Wednesday, May 19, 2010

Clarifying which things are dead

During lunch today I talked to the girls about the mice again. Hazel had been looking at a book with mice in it, and kept returning to the mouse pictures, and saying Mouse Mouse Mouse.

Then she started with the Mouse Mouse Mouse during lunch, so I said "The mice are dead because the cats ate them. We won't see the mice any more. They are gone and they can't come back."

That seemed to go down OK, then Ivy said "Bats. Gone."

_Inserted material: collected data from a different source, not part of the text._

Computed values

Crystal; Symmetry; System; Functional; Remark; Electron band mass [mₑ]; experiment
Al4ScBN6; P3m1, no. 156; -; DFT-PBE; -; 1.37; -
MnCaSe2; I4_1/amd, no. 141; -; DFT-PBE; -; 0.64; -
CsMgBi; P4/nmm; -; revTPSS; -; 0.09; -
InScAl2N4; P2/m, no. 10; -; DFT-PBEsol; doubtful; 0.55; -
Ga2AlScN4; Pm, no. 6; -; DFT-PBE; -; 0.27; -
InP; -; (001) plane strained biaxially by +2%, remaining dimensions unchanged; SCAN; -; 0.04; unstrained InP (F-43m): electron mass 0.077 m_e (at Γ)
HfTiO4; I-4m2; +1.2% biaxial strain in the (001) plane; DFT (r2SCAN); doubtful; 0.83; -
AlGa2N3; Cmc2_1, no. 36; -; GLLB-SC; -; 0.25; -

First-principles data

compound, symmetry, case, expt., theory, average volume per atom [Å³ per atom]
MgCdHgSe3, No. 156, -0.8% biaxial strain in the (11-20) plane, -, DFT (PBEsol), 27.5
trigonal tellurium, -, -0.8% biaxial strain in the (0001) plane, unstrained Te (P3121): volume = 33.99 Å³/atom (diffraction), r2SCAN+D3(BJ), 33.8
ordered Sc0.5Al0.5N, No. 156, -, -, PET-OMAD-S+D3(BJ) (machine-learned potential), 12.0
bixbyite gallium(III) oxide, -, -, "Ga2O3 (C2/m): volume = 10.44 Å³/atom (273 K, diffraction)", GFN1-xTB (tight binding), 10.8
TaOsHgZn, No. 99, at 8 GPa, -, MACE-MPA-0 (machine-learned potential), 16.1
Pt3NiAl4, No. 146, +0.5% biaxial strain in the (0001) plane, -, PET-OMAD-S (machine-learned potential), 14.0
Cd3ZnSe2Te2, Cm, -1% uniaxial strain along [001], -, DFT-LDA, 28.7
RuAl2, No. 59, -, -, DFT (PBE), 16.8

Simulation summary

When unstrained Sb (R-3m) is measured, the volume is 30.20 Å³/atom (diffraction). rhombohedral Sb [R-3m] (-2.25% biaxial strain in the (10-10) plane) was studied in PBEsol, where its volume equals 29.1 Å³ per atom.
When unstrained GaN (P63mc) is measured, the volume is 11.52 Å³/atom (diffraction). Within MACE-MPA-0 (machine-learned potential), wurtzite GaN ((0001) in-plane biaxial strain of +4.5%) is found to have a volume of 12.6 Å³ per atom.
Within MACE-MPA-0 (machine-learned potential), SrCaZr2O6 [I-42m] is found to have a volume of 14.0 Å³ per atom.
K2TeBrF6 [Fm-3m] (at 4 gigapascals) was studied in r²SCAN, where its volume equals 20.2 Å³ per atom.
Experimentally, BaVS3 (P63/mmc) has a volume of 22.06 Å³/atom (diffraction). hexagonal BaVS3 was studied in PBE, where its volume equals 22.4 Å³ per atom.
ordered Ga0.5Al0.5Sb0.25P0.25As0.5 [Ama2] was studied in r²SCAN, where its volume equals 23.6 Å³ per atom.
Within PET-OMat-S (machine-learned potential), CoNiB [Fmmm] is found to have a volume of 8.6 Å³ per atom.
Within PBE, Sn4GePb3 [Pm] is found to have a volume of 37.6 Å³ per atom.
Measurements on unstrained SnO (P4/nmm) find a volume of 17.48 Å³/atom (diffraction). Within optB88-vdW, alpha-SnO [P4/nmm] (+1.5% biaxial strain in the (001) plane) is found to have a volume of 19.9 Å³ per atom.
RbNi2F6 [C2/c] was studied in PBE+U, where its volume equals 15.1 Å³ per atom.
Zn7S4Se3 [R3m] (ordered, space group R3m, 29% unlike pairs) was studied in SevenNet-0+D3(BJ) (machine-learned potential), where its volume equals 20.8 Å³ per atom.
Fe4Co3Ni [Cmmm] (-1.5% biaxial strain in the (001) plane) was studied in PBEsol, where its volume equals 10.9 Å³ per atom.
Within r²SCAN, CaWO3 [Pm-3m] (at 6 gigapascals) is found to have a volume of 12.0 Å³ per atom.
Within Tersoff (force field), ordered Ge0.3Si0.7 [R3m] ((010) in-plane biaxial strain of +0.8%) is found to have a volume of 21.0 Å³ per atom.
GeBiSb3Te7 [P3m1] ((0001) in-plane biaxial strain of -3.6%) was studied in rev-vdW-DF2, where its volume equals 31.0 Å³ per atom.
HfMoPt8 [P-1] (+1.2% uniaxial deformation along [001]) was studied in PET-MAD-S 1.6 (machine-learned potential), where its volume equals 15.8 Å³ per atom.
Within PBE, ordered GaP0.25As0.5Sb0.25 [Pm] is found to have a volume of 24.5 Å³ per atom.
Fe2Si [P63/mmc] was studied in PBEsol, where its volume equals 10.8 Å³ per atom.
Y2Mn2S7 [Fd-3m] (in the ferromagnetic phase) was studied in PBEsol, where its volume equals 19.3 Å³ per atom.
Within PBEsol, ordered PbHf0.5Ti0.5O3 [P4/mmm] is found to have a volume of 13.0 Å³ per atom.
Within PET-OMAD-S (machine-learned potential), Ta2NbN3 [P-6] is found to have a volume of 11.3 Å³ per atom.
In2SbAs [P-4m2] (P-4m2 order with 67% unlike pairs) was studied in PBE, where its volume equals 32.7 Å³ per atom.
Experiment gives unstrained SnCu (P63/mmc) a volume of 19.33 Å³/atom (diffraction). NiAs-type SnCu [P6_3/mmc] (-3% uniaxial deformation along [0001]) was studied in r²SCAN+SOC, where its volume equals 18.3 Å³ per atom.
Measurements on unstrained ZnO (P63mc) find a volume of 11.90 Å³/atom (293 K, diffraction). ZnO [F-43m] ((111) in-plane biaxial strain of -1%) was studied in LDA+U, where its volume equals 10.6 Å³ per atom.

Now that was interesting, because we've been talking a lot about bats. The bats that sleep by the Yarra used to fly over our garden every evening, and we'd all troop out there in our PJs to watch them fly, just before we put the girls to bed. The bats have not been around lately, though - perhaps they have eaten everything in Preston and are now pillaging other suburbs. They are supposed to migrate north during winter, but I am pretty sure that they no longer do this.

Every evening we talk about the bats, and their absence. We go out and look, if it's not raining. No bats.

Ivy mentioned the bats because they also have gone, and perhaps they can't come back, and maybe we will never see them again.

So I found myself trying to explain the differences between death and prolonged absence to a pair of 19-month-old girls who were eating lunch. Having toddlers is constantly and gently blowing my mind.